In September, just as school was about to start, teachers went on strike over pay issues raised by the busing plan. Mr. Biden, who strongly believed in integration and equal education, was torn. White parents cursed him at public meetings. Nervous black civil rights leaders looked to him to find a way to integrate the schools without forcing inner-city students to travel miles into hostile suburban turf.

It was, Mr. Biden wrote in his 2007 autobiography, “Promises to Keep,” a “liberal train wreck.”

Mr. Biden tried to salve both sides by introducing legislation to outlaw certain types of court-ordered busing while retaining the court’s power to end segregation when it had been deliberately imposed by school districts. His position put him in league with some Southern segregationists in the Senate and left him at odds with African-American leaders.

In the interview cited by the Examiner, the Scranton-born politician also tried to say as much as possible to distance himself from accusations of racism, while upholding policy supported by segregationists. He even claimed he had been an attorney for a member of the Black Panther Party, which feels like the ‘70s version of “But I have a black friend.” In the interview, in which he was speaking with Republican Sen.
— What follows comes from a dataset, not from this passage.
Calculated properties

DFT-PBEsol predicts that Ga$_2$O$_3$ (space group C2/m) (isostructural with β-Ga2O3, a > c > b, 104° between a and c, shear plane (100), shear direction [010], remaining stresses relaxed) (remark: not checked against measurements; the functionals may not fail in the same way; in r2SCAN an instability sets in before the peak; the crystal gives way abruptly) has a critical engineering shear strain at the stress peak of 16.6 %. DFT (r2SCAN) predicts that HfO$_2$ (space group P2$_1$/c) (baddeleyite form, lattice parameters a < b < c, monoclinic angle β = 100°, under (011)[100] shear stress only) (remark: not checked against measurements; the functionals may not fail in the same way; the crystal gives way abruptly) has a critical engineering shear strain at the stress peak of 11.8 %. DFT-PBEsol predicts that GaN (space group P63mc) (wurtzite structure, in shear on (10-10) along [-12-10], other stresses relaxed) (remark: not checked against measurements) has a critical engineering shear strain at the stress peak of 28 %. DFT (r2SCAN) predicts that MgO (space group Fm-3m) (in shear on (111) along [11-2], other stresses relaxed) (remark: not checked against measurements; in r2SCAN an instability sets in before the peak) has a critical engineering shear strain at the stress peak of 38.5 %. DFT-PBEsol gives GaAs (space group F-43m) (under (111)[11-2] shear, all other stress components relaxed) (remark: not checked against measurements) a critical engineering shear strain at the stress peak of 28 %. DFT (r2SCAN) predicts that W (space group Im-3m) (under (123)[11-1] shear, all other stress components relaxed) (remark: not checked against measurements) has a critical engineering shear strain at the stress peak of 22.5 %. DFT-PBEsol gives TaN (space group P-6m2) (structure type WC, shear plane (11-22), shear direction [11-2-3], other σ$_{ij}$ = 0) (remark: not checked against measurements) a critical engineering shear strain at the stress peak of 24.5 %. DFT (r2SCAN) predicts that TiN (space group Fm-3m) (under (110)[001] shear, all other stress components relaxed) (remark: not checked against measurements; in r2SCAN an instability sets in before the peak) has a critical engineering shear strain at the stress peak of 38.5 %. RPBE gives SiO$_2$ (space group P3$_1$21) (α-quartz type, relaxed shear deformation along [-12-1-3] on (01-11)) (remark: not checked against measurements; another distortion may set in much earlier; the indices depend on the axes' setting, which may be turned 180° about c from the usual one; the crystal gives way abruptly) a critical engineering shear strain at the stress peak of 33.2 %. DFT (r2SCAN) predicts that Ta (space group Im-3m) (in shear on (110) along [1-11], other stresses relaxed) (remark: not checked against measurements; the structure may change to another form before the highest stress) has a critical engineering shear strain at the stress peak of 21 %. DFT-PBEsol predicts that Ti (space group P6$_3$/mmc) (under (0001)[2-1-10] shear, all other stress components relaxed) (remark: not checked against measurements; in r2SCAN the structure is unstable, or nearly so, even before it's strained; sensitive to the electronic smearing; earlier instabilities weren't tested) has a critical engineering shear strain at the stress peak of 17.5 %. DFT-PBEsol gives Si (space group Fd-3m) (in shear on (110) along [001], other stresses relaxed) (remark: not checked against measurements) a critical engineering shear strain at the stress peak of 28 %. DFT-PBEsol gives Si$_3$N$_4$ (space group P6$_3$/m) (β-Si$_3$N$_4$ type, pure shear stress on the (11-20) plane in the [0001] direction) (remark: not checked against measurements) a critical engineering shear strain at the stress peak of 26.2 %. RPBE predicts that NiAl (space group Pm-3m) (under (123)[11-1] shear, all other stress components relaxed) (remark: not checked against measurements) has a critical engineering shear strain at the stress peak of 28 %.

Edward Brooke (the only black person in the Senate at the time), Biden added:

I give you my word as a Biden, I put in over 100 hours, by far — I would say close to 300 hours — on just torturing this [anti-busing concept]. Calling my staff together, and the blacks on my staff together, saying ‘Look, this is what I think. Do you think I am [racist]? Is there something in me that’s deep-seated that I don’t know?’

Brooke himself supported busing, despite opposition from white voters in Massachusetts. He said of Biden’s comments in the interview, “Actually, more than 40 percent ride buses to school every day. If it is used, [Biden’s] not against it for consolidation of schools, obviously he’s against it for the desegregation of schools.”

And, surprise, surprise, when 1978 rolled around and both Brooke and Biden were up from re-election in their home states, pro-busing Brooke was ousted by disgruntled white voters and anti-busing Biden was re-elected.

Throughout the 1970s and 1980s, Biden sponsored anti-busing legislation and even said he would support an anti-busing constitutional amendment. He supported an anti-busing amendment to a federal bill, proposed by the segregationist (aka racist) Sen. Jesse Helms of North Carolina, in September of 1975. The former vice president also threw his weight behind an anti-busing amendment by West Virginia’s Sen. Robert Byrd, a Democrat and former recruiter for the Ku Klux Klan who claimed to have left his racist past behind him.

All that hasn’t kept the 76-year-old from trying to paint his own narrative, tooting his own horn about a single busing vote plucked from his overall anti-busing record. Biden told Pod Save America in March 2018:

I have never, ever, ever voted for anything I thought was wrong…In the middle of the single most extensive busing order in all the United States history, in my state, I voted against an amendment, cast the deciding vote, to allow courts to keep busing as a remedy. Because there are some things that are worth losing over.

As it stands, Biden looks to be a front-runner if he joins the presidential race. The Quinnipiac University National Poll published in December 2018 shows that Biden leads in the pack in terms of favorability among Democratic candidates.

Biden’s spokesperson did not respond to the Examiner’s requests for comment.